He said this was "unforgiveable".
Mr Greaney said: "Can there be a more fundamental duty to a child than to feed it?"
Mr Greaney told the jury: "Drink was more important to her than her child - a terrible thing to say about a mother, but it's the truth."
Hutton sat in the dock listening to the prosecutor's speech, dressed in black and shaking her head through much of what was said.
She denies manslaughter.
The jury has been told she has admitted child neglect and preventing the burial of a corpse.
Her son, Tariq Khan, 24, has also admitted the latter charge.
In his closing speech, Stephen Meadowcroft QC, defending, began by describing the extensive media coverage the case has attracted.
He said: "Go into any bar, any club, and talk to anyone and ask them if they know about this case.
"They all do.
"It's had tremendous media coverage.
"If you want to know what they say, you don't have to ask them, I can tell you.
"They will have no doubt she is guilty and the trial is a waste of time."
But the barrister told the jury of eight men and four women that they are in a special position because they have heard all the evidence.
He told them: "'This evil woman starved a small child to death in appalling squalor'," he said. "That's the feel. But when you look a the evidence, is that true?"
Mr Meadowcroft then took the jury through a series instances when professionals, family members and even gas engineers went into Hutton's home before Hamzah died.
He said that in each case no-one saw anything that concerned them.

= = = = = = =

▶ Exercise
In one to three sentences, explain why the jury is in a special position, according to what the defending barrister says in the court report above.

▶ Provided material
= = = = = = =

Estimates for ideal, clean interfaces

[surrogate r2SCAN+rVV10] Cmcm YGe (010)/Fddd Sc2Se3 (001) (remark: this method failed a lab check: work of separation): work of separation = 1.23 J/m²
[surrogate r2SCAN+rVV10] P42/mnm MoO2 (100)/P21/c Pb2O3 (100) (remark: this method failed a lab check: work of separation): work of separation = 0.41 J/m²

= = = = = = =

▶ Task answer
The eight men and four women of the jury are in a special position because they have heard all the evidence.